_Problem description:_
In the listing below, locate the line that contains "We ran r2SCAN+rVV10" and the line that contains "400 °C is 3.5.". Restate word for word those two lines and every line between them, and nothing else.

_Input data:_
We ran RPBE + transition-state theory with a kT/h prefactor on a regular Si-N bond near the interface of nitrided SiO2 on Si(001) (1.5 Å into the amorphous SiO2 from interface 1, total charge 0, reaction: Si-N + H2 → Si-H + H-N) (remark: one path at one site in one model; may include a change elsewhere in the stack; the reactants have a lower arrangement; not checked against measurements) and found that its log10 of the forward rate constant (s⁻¹) from the ZPE-corrected barrier at 125 °C is -10.7 and its log10 of the forward rate constant (s⁻¹) from the ZPE-corrected barrier at 400 °C is -0.8.
We ran HISS + transition-state theory with a kT/h prefactor on an O vacancy near the interface of La-doped HfO2/SiO2 on Si(001) (0.3 Å into the amorphous SiO2 from interface 3, the second interface of SiO2 with HfO2, total charge +1, reaction: H in the O vacancy → the vacancy + H on a nearby anion) (remark: one path at one site in one model; not checked against measurements) and found that its log10 of the forward rate constant (s⁻¹) from the ZPE-corrected barrier at 125 °C is -18.9, its log10 of the forward rate constant (s⁻¹) from the ZPE-corrected barrier at 400 °C is -5.7, its log10 of the reverse-reaction rate per second with zero-point vibrational energy correction, 125 °C is 9.4 and its log10 of the reverse-reaction rate per second with zero-point vibrational energy correction, 400 °C is 11.0.
We ran RPBE + transition-state theory with a kT/h prefactor on a vacant O site near the boundary between HfO2/SiO2 and a Si0.75Ge0.25(001) layer constrained to the in-plane Si lattice constant (2.6 Å into the amorphous SiO2 from interface 1, the upper (001) face of Si0.75Ge0.25 against SiO2, total charge 0, reaction: among the atoms of Si-Si + H2, a step that breaks H-H and forms Hf-O, Si-H and Si-H) (remark: one path at one site in one model; a more direct path may be much lower; the reactants have a lower arrangement; not checked against measurements) and found that its log10 of the forward rate constant (s⁻¹) from the ZPE-corrected barrier at 125 °C is -5.2 and its log10 of the forward rate constant (s⁻¹) from the ZPE-corrected barrier at 400 °C is 2.4.
We ran r2SCAN+rVV10 + transition-state theory with a kT/h prefactor on a Si dangling bond (backed by three N) near the interface of Si3N4 on the polar faces of Al0.25Ga0.75N (1.0 Å into the amorphous Si3N4 from interface 2, the N face, (000-1), of Al0.25Ga0.75N against Si3N4, total charge 0, reaction: Si• + H2 → Si-H + H) (remark: one path at one site in one model; not checked against measurements) and found that its log10 of the forward rate constant (s⁻¹) from the ZPE-corrected barrier at 125 °C is 7.6 and its log10 of the forward rate constant (s⁻¹) from the ZPE-corrected barrier at 400 °C is 10.0.
We ran RPBE + transition-state theory with a kT/h prefactor on a regular In–O bond near the a-SiO2/a-InGaZnO4 interface (model 2) (0.4 Å into the amorphous SiO2 from interface 1, total charge 0, reaction: In-O + H2O → In-OH + H-O) (remark: one path at one site in one model; the bonds that change differ from those named; an end point may not be fully relaxed; the start differs between HSE06 and r2SCAN; not checked against measurements) and found that its log10 of the forward rate constant (s⁻¹) from the ZPE-corrected barrier at 125 °C is -3.4 and its log10 of the forward rate constant (s⁻¹) from the ZPE-corrected barrier at 400 °C is 3.5.
We ran HISS + transition-state theory with a kT/h prefactor on near-interfacial oxygen vacancy in the Si4O5N2/Si(001) system (0.3 Å into the amorphous Si4O5N2 from interface 1, total charge 0, reaction: Si-Si + HCl → Si-Cl + H-Si) (remark: one path at one site in one model; not checked against measurements) and found that its log10 of the forward rate constant (s⁻¹) from the ZPE-corrected barrier at 125 °C is -9.5, its log10 of the forward rate constant (s⁻¹) from the ZPE-corrected barrier at 400 °C is -0.1, its log10 of the reverse-reaction rate per second with zero-point vibrational energy correction, 125 °C is -10.3 and its log10 of the reverse-reaction rate per second with zero-point vibrational energy correction, 400 °C is -0.6.
We ran LC-ωPBE + transition-state theory with a kT/h prefactor on a C dangling bond (backed by three Si, a C adatom over a second-layer C) near the interface of SiO2 on the polar faces of 4H-SiC (0.5 Å into the amorphous SiO2 from interface 1, the Si face, (0001), of 4H-SiC against SiO2, total charge 0, reaction: C• + H2 → C-H + H) (remark: one path at one site in one model; the released atom ends up bonded, not free; the same calculation in HSE06 missed its lab check) and found that its log10 of the forward rate constant (s⁻¹) from the ZPE-corrected barrier at 125 °C is 5.4, its log10 of the forward rate constant (s⁻¹) from the ZPE-corrected barrier at 400 °C is 8.7, its log10 of the reverse-reaction rate per second with zero-point vibrational energy correction, 125 °C is -23.3 and its log10 of the reverse-reaction rate per second with zero-point vibrational energy correction, 400 °C is -8.3.
We ran HISS + transition-state theory with a kT/h prefactor on a near-interface Si dangling bond backed by three O, SiO2 on Si0.75Ge0.25(001) strained to Si (3.6 Å into the amorphous SiO2 from interface 2, total charge 0, reaction: Si• + HF → Si-F + H) (remark: one path at one site in one model; the released atom ends up bonded, not free; not checked against measurements) and found that its log10 of the forward rate constant (s⁻¹) from the ZPE-corrected barrier at 125 °C is -0.1 and its log10 of the forward rate constant (s⁻¹) from the ZPE-corrected barrier at 400 °C is 5.5.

First-principles data

crystal	symmetry	theory	remark	energy of formation [eV per atom]
RuW3	Pm-3n	rMS-RPBEl	-	0.08
HfTe3 (hafnium tritelluride)	P2_1/m	r²SCAN+D3(BJ)	-	-0.74
SnFeMnNb	F-43m	RPA@r²SCAN	-	-0.12
AuYF6	R-3	WC	doubtful: it relaxed to a cell whose proportions differ from the given one's by over 8%	-2.38
CaRhF6	R-3	DFT (LDA)	doubtful: it includes the strain energy of another functional's geometry	-2.59
AlAsSe3	C2/m	HSE06+D3(BJ)	-	-0.46
Zn2PdY3	P-3m1	DFT (LDA)	-	-0.54
Ga4ScZr2HfSb4	Imm2	DFT-PBEsol	-	-0.48
ordered Zr0.5Ti0.5V5	C2/m	optB88-vdW	doubtful: it includes the strain energy of another functional's geometry	0.08
LaCaCsBr6	P312	PET-MAD-S 1.6 (machine-learned potential)	-	-2.36
In2CdGeSbAs3	Cm	r²SCAN+D3(BJ)	doubtful: it includes the strain energy of another functional's geometry	-0.19
Ru2ZrN3	P4/mmm	DFT-HSE06	doubtful: it includes the strain energy of another functional's geometry	-0.19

Calculated properties

- monoclinic Fe₂Co₃PdPt [Cm]: GGA-PBEsol energy relative to the composition-weighted average of Fe₂Co₃Pt₂ and Fe₂Co₃Pd₂ in their C2/m forms -2.145 meV atom⁻¹, Poisson's ratio (Hill) 0.332, longitudinal sound velocity v_l (polycrystalline) 5.381 km/s, v_t (polycrystal) 2.698 km/s, θ_D from elastic constants 392.4 K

monoclinic ZrTaSn2S8 in #12 by DFT-PBEsol => density of states within about 0.4 eV of the Fermi level 0.263 states/eV per atom, shear modulus (Hill average) 22.48 GPa, Young's modulus (Hill average) 56.07 GPa, Poisson's ratio (Hill average) 0.247, longitudinal speed of sound in a polycrystal 3.807 km/s, transverse speed of sound in a polycrystal 2.206 km/s
orthorhombic Gd2MnFe2 in #71 by PBEsol+DMFT (remark: 4f levels left out) => calculated band gap 0.00 eV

Computed values

Calculations on the 180° polarization domain wall on (11-20) in wurtzite-structure Al0.750Yb0.250N (armchair-type inversion domain boundary, one disorder realization with 240 sites) with r²SCAN+rVV10 yield a mean Al bond length inside a domain of 1.920 Å, a mean Yb bond length inside a domain of 2.173 Å, an average aluminum bond length at the domain wall of 1.914 Å and an average ytterbium bond length at the domain wall of 2.191 Å.
Calculations on interstitial Mo in diamond cubic Si (space group Fd-3m) (charge +1, spin 1/2, about C3v symmetry, nucleus: Si with 4 Si at 2.35 to 2.36 Å, 4.52 Å from the atom with the most spin, mean of 3 alike) with PBEsol on HSE06 geometries (remark: sensitive to the k-mesh; the isotropic part lacks core polarization) yield a ²⁹Si isotropic hyperfine coupling constant of -5.90 MHz and an A_dip(²⁹Si) (A∥ = A_iso + 2A_dip) of -0.45 MHz.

rev-vdW-DF2 gives Fe substituting for W in NbWS2Te2 in P-6m2 (1 in 4) a unit-cell edge length a of 3.410 Å, a c-axis lattice parameter of 12.77 Å, an avg. dopant–NN distance (6 neighbors) of 2.625 Å and a relative variation of the volume per atom of -2.321 %.

PBEsol gives a thin film exposing the (10-10) face of AuS (~10 Å thick) a unit-cell edge length a of 3.838 Å, a cell length b of 6.787 Å, a ⟨d_NN⟩ of 2.365 Å and a geometric thickness (center to center of the outermost atoms) of 8.029 Å.

PBEsol gives rhombohedral As3Cd4Rb in R-3m a unit-cell edge length a of 4.469 Å, a c-axis lattice parameter of 36.69 Å, a volumetric mass density of 5.967 g/cm3, a ⟨d_NN⟩ of 2.771 Å and a shortest interatomic distance d_min of 2.639 Å. When it is measured, a = 4.475, c = 36.946 Å (200 K, diffraction).

r2SCAN gives an isolated sheet of ordered AlTe0.5S0.5 a unit-cell edge length a of 3.836 Å, a ⟨d_NN⟩ of 2.494 Å, a geometric thickness (center to center of the outermost atoms) of 4.870 Å and an average distance from S to its 3 nearest neighbors of 2.396 Å.

r2SCAN gives Ba substituting for Sr in SrAu2O4 in I41/a (1 in 4) a unit-cell edge length a of 6.280 Å, a c-axis lattice parameter of 10.24 Å, an avg. dopant–NN distance (8 neighbors) of 2.730 Å and a relative variation of the volume per atom of 2.236 %.

PBEsol predicts that orthorhombic FeNbO4 in Cmmm (+2% (001) epitaxial strain, {001} in tetragonal indexing) (remark: not the ground state) has a unit-cell edge length a of 6.659 Å, a cell length b of 6.833 Å and a c-axis lattice parameter of 2.994 Å.

PBE predicts that an isolated sheet of Se2Ti has a unit-cell edge length a of 3.537 Å and a geometric thickness (center to center of the outermost atoms) of 3.104 Å.

PBEsol predicts that monoclinic C6Ti5V in C2/m has a unit-cell edge length a of 5.220 Å, a cell length b of 9.043 Å, a c-axis lattice parameter of 5.221 Å, a volumetric mass density of 5.179 g/cm3, a ⟨d_NN⟩ of 2.115 Å and a cell angle beta (conventional cell) of 109.5 deg.

PBEsol predicts that tetragonal NbO6Sr2Ti in I4/m has a unit-cell edge length a of 5.578 Å, a c-axis lattice parameter of 7.940 Å, a volumetric mass density of 5.540 g/cm3, a ⟨d_NN⟩ of 2.112 Å and an average distance from Sr to its 12 nearest neighbors of 2.797 Å.

r2SCAN predicts that Sc2InGaO6 in Cm has a unit-cell edge length a of 11.39 Å, a cell length b of 3.153 Å and a c-axis lattice parameter of 6.847 Å.

PBE predicts that monoclinic ordered Mg0.6Zn0.4O in C2/m has a unit-cell edge length a of 10.04 Å, a cell length b of 3.035 Å and a c-axis lattice parameter of 7.421 Å.

PBE gives monoclinic Ge6SbSi11W9 in Cm a unit-cell edge length a of 8.728 Å, a cell length b of 9.881 Å and a c-axis lattice parameter of 9.897 Å.

r2SCAN gives Ta substituting for Nb (site 1 of 2) in Nb4TiN5 in I4/mmm (1 in 20) a unit-cell edge length a of 3.090 Å, a c-axis lattice parameter of 22.05 Å, an avg. dopant–NN distance (6 neighbors) of 2.135 Å and a relative variation of the volume per atom of 0.173 %.

PBEsol gives hexagonal CGe in P-6m2 a unit-cell edge length a of 3.210 Å and a c-axis lattice parameter of 5.519 Å.

PBE predicts that orthorhombic AlAs5Ga3In in Imm2 has a unit-cell edge length a of 4.120 Å, a cell length b of 4.123 Å and a c-axis lattice parameter of 29.20 Å.

PBE predicts that monoclinic AlBN2 in Cm has a unit-cell edge length a of 11.40 Å, a cell length b of 2.676 Å and a c-axis lattice parameter of 4.902 Å.

PBE gives a substitutional Mo atom (MoNi) in Ni (1/27 substitution) a unit-cell edge length a of 3.534 Å, an avg. dopant–NN distance (12 neighbors) of 2.505 Å and a relative variation of the volume per atom of 1.307 %.

r2SCAN+rVV10 gives orthorhombic MoSe8TaW2 in Pmm2 a unit-cell edge length a of 3.348 Å, a cell length b of 13.01 Å and a c-axis lattice parameter of 5.803 Å.

PBE gives hexagonal FeSb in P6_3/mmc a unit-cell edge length a of 4.016 Å, a c-axis lattice parameter of 5.009 Å, a volumetric mass density of 8.431 g/cm3, a ⟨d_NN⟩ of 2.570 Å and a shortest interatomic distance d_min of 2.504 Å. Experimentally, it has a = 4.06, c = 5.13 Å (NiAs type) and a density of 8.05 g/cm³ (hexagonal, X-ray diffraction).

PBE predicts that Bi substituting for Si (site 1 of 2) in Ge3Si3N8 in C2 (1 in 6) has a unit-cell edge length a of 9.585 Å, a cell length b of 6.918 Å, a c-axis lattice parameter of 6.693 Å, an avg. dopant–NN distance (4 neighbors) of 2.211 Å and a relative variation of the volume per atom of 6.230 %.

PBEsol predicts that A15 V3As in Pm-3n has a unit-cell edge length a of 4.672 Å, a volumetric mass density of 7.417 g/cm3, a ⟨d_NN⟩ of 2.405 Å and an average distance from V to its 14 nearest neighbors of 2.715 Å. Experimentally, it has a = 4.75 Å (A15).

PBEsol gives a Nb atom occupying a Ta lattice site (NbTa) (next to 2 As and 4 P) in orthorhombic ordered TaAs0.5P0.5 in Imm2 (with 5.56% niobium) a unit-cell edge length a of 3.352 Å, a cell length b of 3.391 Å, a c-axis lattice parameter of 11.45 Å, an avg. dopant–NN distance (6 neighbors) of 2.562 Å and a relative variation of the volume per atom of 0.021 %.

r2SCAN gives a W atom occupying a Nb lattice site (WNb) in tetragonal N3NbTi2 in I4/mmm (1/5 substitution) a unit-cell edge length a of 3.041 Å, a c-axis lattice parameter of 12.88 Å, an avg. dopant–NN distance (6 neighbors) of 2.151 Å and a relative variation of the volume per atom of -0.527 %.

r2SCAN gives a F atom occupying an O lattice site (FO) in rutile-type O2Rh (with 25% fluorine) a unit-cell edge length a of 4.594 Å, a c-axis lattice parameter of 3.097 Å, an avg. dopant–NN distance (3 neighbors) of 2.100 Å and a relative variation of the volume per atom of 4.831 %.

_Written solution:_
We ran r2SCAN+rVV10 + transition-state theory with a kT/h prefactor on a Si dangling bond (backed by three N) near the interface of Si3N4 on the polar faces of Al0.25Ga0.75N (1.0 Å into the amorphous Si3N4 from interface 2, the N face, (000-1), of Al0.25Ga0.75N against Si3N4, total charge 0, reaction: Si• + H2 → Si-H + H) (remark: one path at one site in one model; not checked against measurements) and found that its log10 of the forward rate constant (s⁻¹) from the ZPE-corrected barrier at 125 °C is 7.6 and its log10 of the forward rate constant (s⁻¹) from the ZPE-corrected barrier at 400 °C is 10.0.
We ran RPBE + transition-state theory with a kT/h prefactor on a regular In–O bond near the a-SiO2/a-InGaZnO4 interface (model 2) (0.4 Å into the amorphous SiO2 from interface 1, total charge 0, reaction: In-O + H2O → In-OH + H-O) (remark: one path at one site in one model; the bonds that change differ from those named; an end point may not be fully relaxed; the start differs between HSE06 and r2SCAN; not checked against measurements) and found that its log10 of the forward rate constant (s⁻¹) from the ZPE-corrected barrier at 125 °C is -3.4 and its log10 of the forward rate constant (s⁻¹) from the ZPE-corrected barrier at 400 °C is 3.5.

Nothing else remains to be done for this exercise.